Text excerpt:
------------------------------
The expansion of facial recognition will provide greater scope for policing across the continent. It comes under Prum II data-sharing proposal. Even though the details of the plans were announced in December, criticism from European regulators has gotten louder in recent weeks, as the full impact of the plans was not understood.
Ella Jakubowska, a policy advisor at WIRED magazine, revealed how nations pushed for facial recognition to be included in the international policing agreement. Seven European countries first signed an iteration of Prum in 2005. The countries were Belgium, Germany, Spain, France, Luxembourg, the Netherlands, and Austria. Prum II plans to expand the information that can be shared, potentially including photos and information from licenses. In addition, the inclusion of facial images and the ability to run facial recognition tests against them are planned changes in Prum II.
In recent times facial recognition technology has received a pushback since it has misidentified people and derailed lives. Many cities in the US have banned police forces from using this technology. Presently the European Union is debating the adoption of this technology as part of its AI act.
Prum II allows retrospective facial recognition. Police can compare still images from CCTVs cameras, social media, or those on a victim's phone against mug shots held on their database. The technology is different from live facial recognition systems linked to cameras in public places.
The European proposal allows a nation to compare a photo against the databases of other countries. One document obtained by EDRi states that the number of matches could range between 10 and 100 faces; however, this figure is yet to be finalized. According to Jakubowska, while critics of facial recognition systems have primarily focused on real-time systems, those that identify people at a later date are still problematic. As a result, she stated that only the images of suspects could be shared, and the faces of the general population would not be used.
The official proposal said that the people's faces shouldn't be combined on one giant central database. However, the police forces are linked together through a "central router". The European Commission spokesperson added that this router would only act as a message broker as it will not store any data. This will make the system more decentralized.
One of the biggest problems for Jakubowska is how Prum II could normalize the use of facial recognition by police forces across Europe. The EU will pay the cost of connecting databases to Prum II as per the proposal.
------------------------------
Required work:
A – Using the text on Prum II above, please explain in one sentence why facial recognition technology has recently faced pushback.
B – Answer these questions from the text on Prum II.
(i) In what year did seven European countries first sign an iteration of Prum?
(ii) What can police compare still images against in retrospective facial recognition?
(iii) Under the proposal, who will pay for connecting databases to Prum II?

Extracted information:
------------------------------
DFT results

1. clean AlN(10-10) slab, reacted H2 (split into H (on N) and H (on Al)), adsorbed at an areal density of 1.08/nm²: r2SCAN on r2SCAN+rVV10 geometries (remark: other products may be lower) shift of the vacuum level by the adsorbate (relative to the adsorbate-free surface) 0.19 eV
2. TiN (100), bare, reaction [CH3O]* + Ru(EtCp)(dmpd) → dmpd* + [CH3O]Ru(EtCp) (Ru(EtCp)(dmpd) = (2,4-dimethylpentadienyl)(ethylcyclopentadienyl)ruthenium) at a full inhibitor layer of trimethoxy(propyl)silane (bound by Si(nPr)(OMe)3 → SiC5H13O2* + CH3O*; 1.7 per nm²), less one molecule per cell,, 1.78 nm² slab cell, gas phase at 10 Pa: transition-state theory on optB88-vdW//r2SCAN+rVV10 (remark: not checked against measurements; from a constrained structure, not a true saddle; its electronic state is in doubt; with estimated vibrations) Arrhenius activation energy of the reaction from the adsorbed state (250 °C) 2.23 eV, log10 of the rate constant of the reaction from the adsorbed state in s⁻¹ (250 °C) -7.9, log10 of the reaction probability per collision (250 °C) -19.1
3. lone indium atom on a free-standing one-layer 1H-MoSe2 membrane with one vacant Se column (two Se atoms missing), at the site where it adsorbs: r2SCAN+rVV10 (remark: this method missed its lab check) distance from the sheet's mid-plane 2.92 Å
4. amorphous Ga-Zn-O with Ga:Zn = 1:5, O atom (bonded to 4 Zn; 2.89 Å from the defect) at interstitial H (charge -1; as H on metal; nearest metals Zn at 1.6 Å, Zn at 2.7 Å, Zn at 2.8 Å, Zn at 3.0 Å and Zn at 3.2 Å): HSE06 on r2SCAN geometries (remark: such values missed their lab check; a learned potential made the glass; usually not the lowest form at this charge; includes a lasting rearrangement of the glass) quadrupole coupling C_Q of ¹⁷O 2.78 MHz
5. titanium diboride (space group P6/mmm, #191), silicon dopant on a titanium site: r2SCAN Bader charge of Si 1.48 e, magnetic moment of Si 0.0 μB, relaxation volume -2.2 Å³, shortest Si-B distance 2.37 Å, shortest Si-Ti distance 3.01 Å
6. surface reaction WCl5_ads + Si_ads → WCl4_ads + SiCl_ads on Si-terminated tetragonal WSi2(112): harmonic transition-state theory on r2SCAN+rVV10//rev-vdW-DF2 (remark: the same calculation in rev-vdW-DF2 missed its lab check on barriers; a lower path, on which other bonds change too, may exist; a reactant or product has no intact minimum) log10 of the forward rate constant in s⁻¹ (200 °C, per site at unit coverages) 1.7, log10 of the forward rate constant in s⁻¹ (300 °C, per site at unit coverages) 3.6, log10 of the forward rate constant in s⁻¹ (400 °C, per site at unit coverages) 5.0
7. B in place of one Si atom 4.4 Å below the Co/Si-terminated CoSi(100) surface: rev-vdW-DF2 (remark: this method missed its lab check on pure metals; the clean slab may be magnetic) substitution energy (B taken from gaseous BH3 minus 3/2 H2, Si returned to solid Si) 0.39 eV
8. copper (space group Fm-3m, #225), (111) cleavage through a layer of substitutional Rh on Cu sites, Rh areal density 4.52 nm⁻², i.e. 1 per 4 in-plane primitive cells, uncharged cell, interlayer spacing 2.06 Å at the cut: PBEsol on rescaled r2SCAN geometries (remark: not checked against measurements) relaxed work of separation (both faces together) 3.45 J/m²
9. α-cristobalite SiO2(101) surface with 4.9 single silanol groups per nm², I atom (in HfI3; bonded to Hf; accepting an H bond from O; one of 3 alike) of the adsorbed product of the step O-H* + HfI4 → O-HfI3* + HI, adsorbed at an areal density of 0.61/nm²: r2SCAN ΔSCF on r2SCAN+rVV10 geometries (remark: its lab check passed, but had no case like this; the product may have lower forms) core-level I 3d5/2 binding energy (from the vacuum level of the adsorbate-free surface, calibrated to one measured line) 625.30 eV
10. amorphous mixed oxide of indium, gallium and zinc in the atomic proportions 3:2:1, O atom (bonded to 2 In and 2 Ga; 3.33 Å from the defect) at an O vacancy (charge 0; the missing O was bonded to 2 In and 1 Zn; nearest metals In at 1.6 Å, In at 2.3 Å, Ga at 2.8 Å, Zn at 2.9 Å and Ga at 3.4 Å): r2SCAN (remark: not checked against measurements; a learned potential made the glass; with the core hole its sign may differ) initial-state O 1s binding-energy shift (relative to its element's mean in the defect-free film) 0.29 eV, initial-state O 1s binding-energy shift (relative to the same atom without the defect) -0.06 eV
11. amorphous In-Ga-Zn oxide (In:Ga:Zn = 2:1:1), 11 O atoms (those within 4 Å of the defect) at interstitial H (charge -1; as H on metal; nearest metals In at 1.8 Å, Zn at 1.9 Å, Zn at 1.9 Å, Zn at 2.3 Å and Ga at 3.2 Å): r2SCAN (remark: not checked against measurements; a learned potential made the glass; usually not the lowest form at this charge; without the cell's charged background, about 0.2 eV higher per unit of positive charge) mean initial-state O 1s binding-energy shift (relative to the same atoms without the defect) -0.13 eV
12. reaction Co(acac)2(g) + 3 AlH(CH3)2(g) → CoAl(s) + 2 AlH2(CH3)(g) + 2 CH2CCHCCH(g) + 4 CO(g) + 17/2 H2(g), acac: acetylacetonate: optB88-vdW//rev-vdW-DF2 (remark: this method missed its lab check, putting depositions too far uphill) electronic reaction energy 14.80 eV, reaction free energy with each gas at 1 bar (200 °C) 4.57 eV, reaction free energy with each gas at 1 bar (300 °C) 2.88 eV, reaction free energy with each gas at 1 bar (400 °C) 1.18 eV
------------------------------
Solutions:
A – The technology has faced pushback because it has misidentified people and derailed lives.

B –
(i) In 2005.
(ii) Mug shots held on their database.
(iii) The EU.